[轉載] ALGORITHM SUNDAYS: CONVERTING ROMAN NUMERALS Back
- Author: Tobias Guse
- Origin: http://www.selftaughtjs.com/algorithm-sundays-converting-roman-numerals/
- Time: Mar, 13rd, 2016
After looking at Caesars very own encryption cipher last Sunday, Roman numerals were the obvious choice for today's post. Roman numerals were the standard way of writing numbers for over a thousand years in our history. Even after the decline of the Roman Empire, they remained in use for many centuries. Eventually they were replaced by the Arabic numbers that we are still using today. Converting Roman numerals to their more legible decimal counterparts is a beginner-friendly algorithm challenge you will find on many exercise websites. Do you remember how to count to 1000 using Roman numerals? Just in case that it's been a while since you've encountered Medieval Latin literature, have a look at the table of numbers below.
| Decimal | 1 | 5 | 10 | 50 | 100 | 500 | 1000 |
|---|---|---|---|---|---|---|---|
| Roman | I | V | X | L | C | D | M |
Interesting. As you can see, we have a limited set of symbols here. We can create the numbers to fill the spaces by chaining multiple symbols. Let's have a look at the numbers 1-10.

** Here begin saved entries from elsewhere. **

Relaxed structures: amorphous C63H22Si9N6 at 2.760 g/cm³

A learned potential made each cell by melting and quenching, and DFT then relaxed it at 0 K.

A cell of the glass, at a fixed density (C76H27N7Si11), relaxed in r2SCAN+rVV10:
121
Lattice="9.3234 0 0 0 9.3234 0 0 0 9.3234" pbc="T T T"
C 6.056 4.019 0.01
H 5.412 1.705 0.099
H 0.836 6.274 0.185
H 0.781 8.001 0.266
C 4.64 4.213 0.439
H 4.276 5.235 0.431
H 6.272 3.071 0.461
C 8.327 8.911 0.528
C 7.039 4.993 0.592
C 2.169 2.68 0.836
C 6.855 9.034 0.827
C 8.375 4.298 0.897
C 9.23 8.023 0.921
C 7.673 1.995 1.103
C 1.888 4.005 1.102
C 6.7 1.083 1.338
C 3.802 8.884 1.323
C 3.157 1.831 1.493
C 3.391 7.397 1.459
C 5.686 6.844 1.618
C 2.815 0.515 1.774
H 0.47 1.545 1.799
C 4.439 2.207 1.848
C 7.999 3.151 1.775
C 4.668 3.633 1.835
C 6.625 5.734 1.847
C 6.249 8.235 2.006
C 9.257 7.171 2.121
C 5.552 1.211 2.247
H 7.508 6.205 2.21
H 5.651 3.772 2.259
Si 9.307 5.304 2.258
C 4.364 6.556 2.308
Si 1.705 7.572 2.265
C 5.006 9.13 2.318
C 1.722 4.638 2.397
C 1.755 0.096 2.61
H 6.308 5.132 2.674
C 0.56 1.066 2.764
H 8.994 0.467 2.876
Si 3.633 4.657 2.965
C 7.671 3.424 3.135
C 7.288 8.35 3.134
C 8.501 7.571 3.287
H 2.211 6.698 3.483
C 6.212 1.329 3.631
C 8.239 4.639 3.618
N 0.575 2.082 3.774
Si 1.487 3.5 3.822
H 5.914 6.56 3.781
C 4.821 6.689 3.811
C 4.477 9.085 3.776
C 7.198 0.154 3.905
N 3.132 3.174 3.939
C 6.843 2.629 3.951
Si 2.692 9.094 4.237
C 5.031 0.993 4.501
C 4.297 5.461 4.473
C 4.721 7.908 4.591
H 0.609 1.683 4.7
C 9.106 7.301 4.66
H 0.725 9.201 4.787
H 5.077 4.837 4.924
C 7.861 5.108 4.887
Si 1.538 6.261 4.859
H 2.221 7.917 5.001
C 8.032 0.261 5.118
Si 3.638 2.16 5.121
H 8.322 1.293 5.243
N 1.178 4.564 5.153
C 6.648 2.978 5.289
C 9.268 8.69 5.323
N 2.468 0.944 5.393
C 8.25 6.36 5.414
C 3.372 5.849 5.56
C 7.117 4.232 5.719
H 7.341 0.061 5.942
C 5.391 0.874 5.89
C 4.634 7.947 5.962
C 6.033 2.096 6.247
H 2.399 0.589 6.339
Si 2.504 4.437 6.273
H 0.88 2.461 6.561
N 3.379 3.056 6.559
C 4.139 6.677 6.563
H 8.425 2.357 6.694
C 7.989 6.684 6.729
C 4.913 9.182 6.682
H 4.949 6.017 6.935
C 0.326 8.654 6.889
C 6.874 4.574 7.043
C 0.045 2.128 7.172
C 8.327 7.972 7.277
H 3.157 2.568 7.414
C 5.763 2.495 7.526
C 7.383 5.757 7.544
C 1.697 8.144 7.484
C 0.268 0.669 7.658
N 2.086 5.165 7.732
Si 2.776 6.725 7.781
C 6.179 3.745 7.914
C 7.499 8.816 7.933
C 4.964 0.081 8.181
C 2.351 9.105 8.32
C 5.01 1.582 8.431
H 7.43 2.275 8.423
C 1.526 0.894 8.451
C 8.43 0.454 8.634
H 3.988 1.93 8.555
C 0.065 2.658 8.622
C 6.219 8.663 8.693
N 9.052 4.021 8.922
C 7.132 6.068 8.906
C 3.729 8.802 9
C 8.184 1.85 9.069
C 1.418 2.099 9.109
H 3.975 3.684 9.094
Si 1.147 4.929 9.065
Si 5.552 7.007 9.14
C 3.697 7.243 9.243
H 7.793 6.858 9.25

A cell of the glass, at a fixed density (C73H25N7Si10), relaxed in r2SCAN+rVV10:
115
Lattice="9.1682 0 0 0 9.1682 0 0 0 9.1682" pbc="T T T"
C 6.463 2.653 0.118
C 3.974 4.646 0.271
C 6.778 5.394 0.302
C 7.668 1.677 0.383
C 9.136 2.189 0.409
C 7.988 6.158 0.364
C 5.179 1.776 0.481
H 9.144 3.27 0.525
C 0.903 8.277 0.648
C 3.695 2.463 0.759
C 6.762 3.982 0.916
C 1.134 6.838 0.988
H 6.706 8.117 1.126
C 1.805 0.122 1.202
H 1.929 4.398 1.24
C 3.365 7.319 1.196
C 3.283 8.824 1.16
H 7.779 3.852 1.251
H 5.461 7.02 1.323
C 9.055 6.114 1.381
C 4.162 4.638 1.655
H 6.217 3.985 1.843
C 5.226 1.11 1.866
N 7.312 8.376 1.893
Si 7.486 0.879 2.043
Si 0.887 1.573 1.98
C 2.198 6.865 2.024
C 4.596 6.999 1.968
C 3.981 3.249 2.068
C 1.278 4.231 2.07
C 0.161 4.946 2.198
C 4.14 0.193 2.275
H 4.97 2.984 2.413
C 4.429 5.644 2.498
H 2.353 5.932 2.536
Si 8.082 7.106 2.655
N 6.083 1.439 2.768
H 1.973 7.607 2.782
C 1.645 3.13 2.935
C 4.767 8.105 2.947
N 8.814 1.077 3.037
H 5.823 8.275 3.016
C 8.338 4.69 3.213
C 3.145 3.056 3.277
C 7.193 5.593 3.272
Si 3.289 1.252 3.642
N 0.044 7.714 3.79
C 4.602 5.374 3.936
C 8.571 3.649 4.008
C 6.125 5.059 3.954
C 0.78 3.141 4.152
Si 0.239 0.128 4.314
N 1.89 0.549 4.437
C 3.828 4.021 4.397
C 4.344 7.895 4.352
H 3.261 8.052 4.428
H 5.987 0.07 4.455
H 0.677 2.14 4.516
H 7.372 2.115 4.738
C 6.282 3.886 4.728
H 0.769 5.469 4.71
C 4.479 6.532 4.909
C 7.6 3.167 4.971
C 5.061 3.352 5.008
C 4.303 1.078 5.129
C 5.103 9.012 5.068
Si 0.263 6.721 5.183
C 1.423 3.737 5.342
C 2.743 4.164 5.452
C 5.068 2.169 5.738
H 7.142 6.034 5.678
N 7.809 6.783 5.742
Si 2.74 0.585 5.943
N 8.749 0.148 5.977
C 4.484 6.467 6.246
C 8.311 3.101 6.358
C 0.61 3.455 6.444
Si 7.359 8.303 6.365
C 5.509 8.748 6.453
C 1.429 7.183 6.567
H 8.233 2.061 6.67
H 2.545 1.747 6.785
C 3.154 4.417 6.752
C 5.814 2.003 6.88
H 5.212 4.711 6.911
H 7.268 4.855 7.024
C 2.257 8.345 6.971
C 4.296 5.271 7.077
C 4.791 7.637 7.137
C 5.558 0.717 7.403
C 7.532 3.861 7.38
H 0.43 5.511 7.371
Si 0.566 0.25 7.478
C 1.315 3.1 7.584
C 1.157 6.296 7.553
C 6.304 3.071 7.822
C 2.605 3.632 7.757
H 5.474 3.742 7.918
C 3.45 8.013 7.945
C 7.118 7.78 8.028
C 5.888 7.193 8.093
H 8.179 4.028 8.232
C 0.901 1.924 8.374
C 4.986 0.72 8.636
C 4.279 5.707 8.568
H 7.586 0.865 8.825
C 5.71 6.053 8.813
C 8.144 7.331 8.776
C 9.157 8.362 8.837
C 3.757 0 8.854
C 1.823 6.234 8.87
C 3.238 6.817 8.894
C 3.415 3.529 8.958
Si 2.471 1.284 9.148
H 1.874 5.176 9.074

A cell of the glass, at a fixed density (C73H25N7Si11), relaxed in r2SCAN+rVV10:
116
Lattice="9.2347 0 0 0 9.2347 0 0 0 9.2347" pbc="T T T"
C 2.729 4.926 0.047
H 7.316 1.424 0.122
H 0.4 3.149 0.295
C 8.645 3.611 0.309
H 2.178 6.924 0.34
C 8.906 7.71 0.289
C 2.595 2.551 0.407
C 8.837 5.163 0.545
N 5.88 4.825 0.639
C 3.028 6.277 0.572
C 5.15 7.585 0.584
C 7.479 7.751 0.67
N 5.371 2.061 0.891
C 2.61 3.858 0.955
C 1.538 0.433 1.078
C 2.473 1.419 1.309
H 5.328 1.205 1.423
H 7.992 0.917 1.546
Si 6.077 3.48 1.537
H 1.271 6.957 1.452
C 7.92 3.139 1.634
C 0.433 7.587 1.648
C 8.692 5.36 1.95
C 7.375 7.161 1.919
C 5.068 7.485 1.981
H 4.169 5.444 2.063
C 3.306 6.114 2.071
C 8.117 1.751 2.243
C 1.019 8.832 2.193
H 6.312 0.045 2.335
H 3.142 8.192 2.291
C 2.388 3.953 2.391
H 1.266 5.659 2.354
C 3.17 1.408 2.504
C 8.691 6.764 2.485
C 6.205 7.051 2.591
C 8.45 4.097 2.724
C 3.76 7.397 2.68
C 2.216 5.372 2.796
H 7.965 8.652 2.764
C 0.133 1.667 3.004
N 5.204 3.68 3.009
Si 0.879 3.215 3.233
C 6.142 0.505 3.292
Si 3.682 2.936 3.294
C 0.365 0.314 3.375
C 7.155 1.608 3.47
H 5.107 0.479 3.574
C 2.812 0.732 3.641
C 8.383 8.716 3.756
C 1.662 9.039 3.777
C 6.177 6.556 3.949
C 8.632 7.178 4.011
Si 5.514 4.855 4.165
C 7.241 0.298 4.291
Si 7.718 3.18 4.323
H 5.351 1.885 4.549
H 5.477 7.23 4.485
Si 1.731 5.436 4.59
C 7.47 6.502 4.621
Si 3.473 7.437 4.62
C 3.286 1.609 4.753
C 0.62 6.833 4.899
C 1.668 8.013 4.977
C 1.137 3.716 5.059
N 4.178 4.673 5.217
H 4.292 8.482 5.221
N 6.513 3.969 5.316
C 4.69 1.697 5.392
C 3.287 5.763 5.563
C 8.982 3.394 5.677
C 6.854 0.468 5.76
C 2.27 1.737 5.797
H 7.28 1.459 6.015
Si 7.692 5.433 5.987
C 5.424 0.632 6.139
C 2.076 3.114 6.056
Si 4.973 3.394 6.092
H 5.552 7.04 6.071
H 0.859 5.185 6.346
C 0.228 6.062 6.25
C 1.396 8.651 6.342
H 7.98 7.993 6.404
C 1.7 0.791 6.62
C 7.402 8.781 6.867
H 8.919 0.899 6.951
C 8.807 3.491 7.058
C 3.162 5.962 7.068
C 5.676 6.87 7.129
H 2.397 6.726 7.2
C 5.183 0.035 7.321
N 6.607 5.72 7.3
C 2.292 3.533 7.373
C 0.716 8.014 7.396
H 0.441 3.952 7.505
C 0.284 6.677 7.551
C 8.286 0.444 7.703
N 5.053 3.353 7.749
C 6.222 8.219 7.672
C 4.341 6.604 7.76
H 3.172 0.081 7.884
H 6.54 1.568 7.866
C 2.679 4.781 7.899
C 1.547 1.267 7.973
C 4.126 0.42 8.233
C 7.909 3.165 8.22
C 7.516 1.63 8.324
C 2.134 2.461 8.309
Si 6.33 4.409 8.364
C 0.076 8.781 8.508
Si 4.417 2.142 8.764
C 9.095 6.32 8.863
C 1.074 0.432 9.014
C 4.157 6.901 9.057
C 6.35 7.954 9.156
H 4.262 9.165 9.197

A cell of the glass, at a fixed density (C76H27N7Si11), relaxed in r2SCAN+rVV10:
121
Lattice="9.3234 0 0 0 9.3234 0 0 0 9.3234" pbc="T T T"
C 5.955 2.284 0.043
C 7.125 1.182 0.133
C 7.135 3.323 0.148
C 2.551 4.265 0.43
C 1.759 5.531 0.539
C 4.715 7.082 0.503
C 5.043 8.515 0.529
H 1.079 8.604 0.486
H 2.983 1.944 0.57
C 8.174 2.281 0.552
C 9.062 6.873 0.589
H 7.189 7.739 0.566
C 3.703 9.3 0.585
H 0.787 1.432 0.66
C 5.336 4.73 0.999
C 3.705 1.419 1.201
C 6.727 4.227 1.16
C 0.498 8.013 1.19
H 3.017 8.72 1.209
C 4.988 2.272 1.273
C 5.367 6.174 1.293
C 6.96 0.443 1.371
H 8.69 6.3 1.432
C 6.025 8.838 1.575
C 1.936 6.113 1.745
H 9.102 8.675 1.663
H 1.455 2.574 1.949
C 4.554 3.701 1.857
C 3.052 4.006 1.895
H 5.557 1.835 2.079
C 8.209 2.211 2.076
C 1.3 7.291 2.172
H 0.628 4.527 2.294
C 7.407 4.458 2.276
H 3.889 5.91 2.305
C 6.228 6.571 2.354
C 7.659 1.04 2.46
C 2.259 2.877 2.622
C 2.958 5.42 2.554
C 3.189 1.649 2.696
C 6.366 7.951 2.661
H 0.629 0.427 2.798
C 8.298 3.425 2.946
H 4.864 3.819 2.889
C 7.183 5.724 2.872
H 3.537 7.9 2.851
C 0.243 4.136 3.238
H 4.048 1.981 3.28
H 4.718 9.034 3.297
H 5.845 2.899 3.365
C 1.364 7.75 3.428
C 1.353 9.234 3.409
C 2.743 0.45 3.478
C 3.766 8.653 3.603
C 7.144 8.382 3.661
C 7.398 0.501 3.815
C 8.165 6.172 3.787
C 1.436 3.357 3.858
H 5.293 0.872 4
C 2.84 5.589 4.037
C 9.238 5.379 4.062
C 6.271 2.676 4.321
C 7.593 3.33 4.324
H 8.275 0.645 4.431
C 6.204 1.186 4.479
H 7.363 4.369 4.452
C 1.853 6.867 4.485
C 7.848 7.434 4.51
C 1.826 0.764 4.63
C 1.127 2.093 4.696
C 1.958 4.539 4.734
C 0.945 5.69 4.996
H 8.717 7.873 5.005
C 3.898 8.02 4.979
Si 4.197 6.178 5.12
N 5.723 5.427 5.207
H 6.13 0.821 5.503
C 0.059 2.034 5.525
C 8.287 2.981 5.629
Si 5.486 3.738 5.57
C 2.469 7.819 5.576
H 4.477 8.66 5.628
N 3.972 3.025 5.744
C 1.698 9.092 5.706
Si 6.855 6.611 5.804
Si 2.515 3.899 6.331
C 9.088 0.952 6.385
C 0.614 9.195 6.546
C 7.352 2.355 6.663
C 3.298 5.733 6.723
N 8.14 5.891 6.74
Si 8.608 4.229 6.924
C 2.52 7.042 6.879
C 7.866 1.174 7.073
Si 3.984 1.951 7.127
C 6.322 3.303 7.199
Si 0.67 6.303 7.15
N 6.07 7.305 7.157
N 0.936 4.307 7.298
N 4.22 0.292 7.478
N 2.445 2.485 7.502
C 0.184 8.235 7.544
C 4.061 5.654 7.895
Si 5.667 8.775 7.976
C 5.256 2.753 8.13
C 3.034 7.679 8.082
C 7.365 0.316 8.155
C 7.227 4.116 8.184
Si 7.02 6.092 8.157
H 2.26 0.393 8.285
H 0.992 8.092 8.27
C 8.288 8.47 8.268
H 0.15 1.454 8.404
C 3.165 9.136 8.446
Si 1.476 3.256 8.632
C 3.87 6.767 8.723
Si 4.336 4.23 8.864
H 9.24 5.039 9.108
C 0.562 5.936 9.083
C 7.899 7.39 9.172
C 0.232 2.077 9.292

A cell of the glass, at a fixed density (C72H25N7Si10), relaxed in r2SCAN+rVV10:
114
Lattice="9.1395 0 0 0 9.1395 0 0 0 9.1395" pbc="T T T"
C 6.462 7.621 0.01
N 8.758 0.329 0.144
C 3.665 2.521 0.074
C 3.691 4.057 0.074
H 8.437 4.945 0.144
C 4.191 6.919 0.172
H 2.715 4.439 0.342
H 5.929 0.923 0.518
C 5.076 7.895 0.583
N 2.228 0.741 0.761
H 3.314 6.734 0.787
H 4.358 4.396 0.855
C 7.355 6.696 0.857
H 5.839 5.144 1.004
Si 0.83 9.025 1.266
C 3.298 1.624 1.388
H 0.815 4.093 1.365
N 1.135 7.337 1.356
Si 7.573 2.834 1.495
H 7.477 4.279 1.453
H 7.952 7.268 1.548
C 6.403 5.852 1.589
H 6.205 2.329 1.68
C 5.018 8.799 1.726
H 7.103 8.812 1.804
C 4.258 0.754 2.136
C 2.672 2.567 2.344
H 5.236 3.736 2.317
C 0.855 4.379 2.425
H 8.232 5.663 2.475
C 6.291 8.674 2.515
C 3.159 3.9 2.645
C 0.942 6.831 2.67
C 2.219 4.809 2.822
C 6.043 6.191 2.823
C 0.089 5.582 2.853
C 0.158 0.171 3.015
C 1.642 2.155 3.118
C 4.545 4.102 3.073
C 8.348 2.486 3.158
C 0.562 3.196 3.354
C 4.858 5.544 3.43
C 6.577 7.472 3.444
C 1.43 0.764 3.467
C 8.193 1.059 3.473
C 2.268 6.103 3.512
C 4.308 0.92 3.645
H 7.339 4.305 3.622
C 0.214 7.894 3.599
Si 6.211 0.905 3.768
C 3.702 6.434 3.875
C 7.385 3.304 4.042
C 7.994 7.576 4.134
C 2.174 8.912 4.087
C 3.556 8.89 4.107
C 4.225 7.743 4.163
C 6.159 2.652 4.282
C 4.806 3.284 4.37
C 0.103 5.484 4.367
C 5.634 7.732 4.639
C 4.053 2.007 4.659
C 0.365 3.958 4.71
H 2.995 2.115 4.845
H 6.6 4.979 4.814
C 1.439 6.201 4.793
C 1.279 7.858 4.785
C 4.594 5.628 4.925
H 2.446 3.702 4.977
C 8.17 6.377 4.999
Si 7.937 0.017 5.298
C 8.282 3.294 5.331
C 6.145 8.985 5.263
C 4.512 4.309 5.458
C 6.853 5.786 5.457
C 1.588 3.912 5.598
C 5.561 6.559 5.602
C 8.494 1.878 5.942
H 8.643 6.735 5.911
C 4.671 1.645 6.026
C 1.731 5.371 6.057
H 3.663 8.328 6.321
C 5.413 0.394 6.411
C 7.814 3.977 6.547
Si 1.039 2.383 6.559
H 2.644 5.617 6.573
Si 1.16 8.542 6.618
C 7.369 5.258 6.67
C 4.352 3.962 6.783
H 0.913 5.578 6.756
N 8.613 8.481 6.779
N 1.968 0.934 6.898
C 4.567 2.563 7.016
C 5.178 7.037 7.033
C 4.524 8.427 6.97
C 7.556 1.827 7.197
C 7.212 3.185 7.437
C 6.478 0.789 7.511
C 7.351 5.987 7.796
C 4.158 4.777 7.95
C 6.345 6.913 7.913
N 1.677 7.582 7.903
H 4.166 8.743 7.939
C 4.406 6.146 8.076
H 6.559 3.551 8.213
H 2.637 7.714 8.203
Si 7.67 8.739 8.169
N 0.905 2.771 8.28
C 4.763 2.102 8.381
Si 2.206 1.64 8.479
C 5.756 1.285 8.672
Si 8.628 2 8.818
H 1.577 5.228 8.942
C 8.236 5.974 8.972
Si 0.917 6.514 8.995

| Decimal | 1 | 2 | 3 | 4 | 5 | 6 | 7 | 8 | 9 | 10 |
|---|---|---|---|---|---|---|---|---|---|---|
| Roman | I | II | III | IV | V | VI | VII | VIII | IX | X |
Let's take a look at two special cases 4 and 9. What happens here is that instead of adding values, we are subtracting the first value from the second. So the Roman numeral at 4 is effectively 5-1. At 9 we are looking at 10-1. In every other case, we are simply adding up all the numbers to build the sum. So VII is 5+1+1 = 7. As a rule of thumb, you should keep in mind that no letter should be repeated more than 3 times. If you are repeating it more than that, you should skip to the next letter and calculate the number using subtraction instead. Let's have a look at some examples
| Roman | LXVI | DXXX | XCVII | XXXIX | XIX |
|---|---|---|---|---|---|
| Calculation | 50+10+5+1 | 500+10+10+10 | 100-10+5+1+1 | 10+10+10+10-1 | 10+10-1 |
| Result | 66 | 530 | 97 | 39 | 19 |
The biggest challenge is to know when to add and when to subtract. I always try to look out for a pattern where a lower number is placed before a higher number. Take for example XCVII. X is smaller than C, so we need to calculate C - X instead of X + C.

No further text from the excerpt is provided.